Looking through kibana logs, we found the following error happening quite often (in the storage):

[2019-08-20 00:39:25,728: ERROR/ForkPoolWorker-88373] Loading failure, updating to `partial` status
Traceback (most recent call last):
  File "/usr/lib/python3/dist-packages/swh/loader/core/loader.py", line 896, in load
    self.store_data()
  File "/usr/lib/python3/dist-packages/swh/loader/core/loader.py", line 1003, in store_data
    self.send_batch_contents(self.get_contents())
  File "/usr/lib/python3/dist-packages/swh/loader/core/loader.py", line 649, in send_batch_contents
    packet_size_bytes=packet_size_bytes)
  File "/usr/lib/python3/dist-packages/swh/loader/core/loader.py", line 41, in send_in_packets
    sender(formatted_objects)
  File "/usr/lib/python3/dist-packages/retrying.py", line 49, in wrapped_f
    return Retrying(*dargs, **dkw).call(f, *args, **kw)
  File "/usr/lib/python3/dist-packages/retrying.py", line 206, in call
    return attempt.get(self._wrap_exception)
  File "/usr/lib/python3/dist-packages/retrying.py", line 247, in get
    six.reraise(self.value[0], self.value[1], self.value[2])
  File "/usr/lib/python3/dist-packages/six.py", line 686, in reraise
    raise value
  File "/usr/lib/python3/dist-packages/retrying.py", line 200, in call
    attempt = Attempt(fn(*args, **kwargs), attempt_number, False)
  File "/usr/lib/python3/dist-packages/swh/loader/core/loader.py", line 400, in send_contents
    result = self.storage.content_add(content_list)
  File "/usr/lib/python3/dist-packages/swh/storage/api/client.py", line 24, in content_add
    return self.post('content/add', {'content': content})
  File "/usr/lib/python3/dist-packages/swh/core/api/__init__.py", line 198, in post
    return self._decode_response(response)
  File "/usr/lib/python3/dist-packages/swh/core/api/__init__.py", line 230, in _decode_response
    raise pickle.loads(decode_response(response))
swh.storage.HashCollision: sha1

Occurrences:

root@uffizi:~# zgrep -c "swh.storage.HashCollision" /var/log/syslog.*
/var/log/syslog.1:168
/var/log/syslog.2.gz:152
/var/log/syslog.3.gz:136
/var/log/syslog.4.gz:127
/var/log/syslog.5.gz:168
/var/log/syslog.6.gz:112
/var/log/syslog.7.gz:137

Event Timeline

ardumont created this task.
ardumont created this object in space Restricted Space.
ardumont created this object with visibility "Developers (Project)".
olasd shifted this object from the Restricted Space space to the S1 Public space.Sep 30 2019, 1:32 PM
olasd changed the visibility from "Developers (Project)" to "Public (No Login Required)".

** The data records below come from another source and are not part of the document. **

compound & space group & expt. & method & remark & result \\
\hline
Y2InGe2 & P4/mbm & - & the RPA on formation and cohesion (on PBEsol's orbitals) & from fcc In & E_f (RPA) -0.78 eV atom⁻¹ \\
YScB4 & P6/mmm & - & the RPA on formation and cohesion (on PBEsol's orbitals) & - & E_f (RPA) -0.76 eV atom⁻¹; cohesive energy E_coh from ACFDT-RPA 5.70 eV atom⁻¹ \\
Pd3Sb & I4/mmm & - & the RPA on formation and cohesion (on PBEsol's orbitals) & - & E_f (RPA) -0.44 eV atom⁻¹; cohesive energy E_coh from ACFDT-RPA 3.77 eV atom⁻¹ \\
Li5In & C2/m & - & the RPA on formation and cohesion (on PBEsol's orbitals) & from fcc In & E_f (RPA) -0.19 eV atom⁻¹ \\
cuprite (cuprous oxide) & - & formation enthalpy = -171 kJ/mol (298 K), cohesive energy = 1094.4 kJ/mol, or 3.7809 eV per atom (standard enthalpy of atomisation at 298 K) & the RPA on formation and cohesion (on PBEsol's orbitals) & - & E_f (RPA) -0.51 eV atom⁻¹; cohesive energy E_coh from ACFDT-RPA 3.46 eV atom⁻¹ \\
YPt4Al & Cmmm & - & the RPA on formation and cohesion (on PBEsol's orbitals) & - & E_f (RPA) -1.01 eV atom⁻¹ \\
NbNiSi & Pnma & - & the RPA on formation and cohesion (on PBEsol's orbitals) & - & E_f (RPA) -0.71 eV atom⁻¹ \\
YB & Cmcm & - & the RPA on formation and cohesion (on PBEsol's orbitals) & - & E_f (RPA) -0.44 eV atom⁻¹; cohesive energy E_coh from ACFDT-RPA 5.20 eV atom⁻¹ \\
LiCaN & Pnma & formation enthalpy = -217 kJ/mol (powder, high-temperature oxide melt drop solution calorimetry) & the RPA on formation and cohesion (on PBEsol's orbitals) & - & E_f (RPA) -0.70 eV atom⁻¹; cohesive energy E_coh from ACFDT-RPA 3.30 eV atom⁻¹ \\
ZrTiB4 & P6/mmm & - & the RPA on formation and cohesion (on PBEsol's orbitals) & from hcp Zr and hcp Ti & E_f (RPA) -1.05 eV atom⁻¹ \\
B1 lanthanum monoselenide & - & formation enthalpy = -405 kJ/mol, or -2.099 eV/atom (cubic, 298 K) & the RPA on formation and cohesion (on PBEsol's orbitals) & - & E_f (RPA) -2.09 eV atom⁻¹ \\
PdAl & P213 & PdAl (phase not stated): formation enthalpy = -39 kcal/mol, or -0.846 eV/atom (298 K) & the RPA on formation and cohesion (on PBEsol's orbitals) & - & E_f (RPA) -0.94 eV atom⁻¹; cohesive energy E_coh from ACFDT-RPA 4.31 eV atom⁻¹ \\
NbNiB & Cmcm & - & the RPA on formation and cohesion (on PBEsol's orbitals) & - & E_f (RPA) -0.59 eV atom⁻¹ \\
MoPt2 & Immm & - & the RPA on formation and cohesion (on PBEsol's orbitals) & - & E_f (RPA) -0.41 eV atom⁻¹ \\
delta-Ni2Al3 & P-3m1 & formation enthalpy = -282.6 kJ/mol (δ) & the RPA on formation and cohesion (on PBEsol's orbitals) & - & E_f (RPA) -0.57 eV atom⁻¹ \\
LaNiSi2 & Cmcm & - & the RPA on formation and cohesion (on PBEsol's orbitals) & - & E_f (RPA) -0.79 eV atom⁻¹ \\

This is a race condition that happens when two different workers are loading the exact same content in parallel transactions.

I've added a diff with a minimal reproducer.

zack renamed this task from Investigate hash collision error to race condition during concurrent loading of the same objects from multiple origins.Oct 1 2019, 10:58 AM

tagged and deployed (loaders are mostly restarted or in progress)

ardumont claimed this task.

This can be closed now thanks to D2977.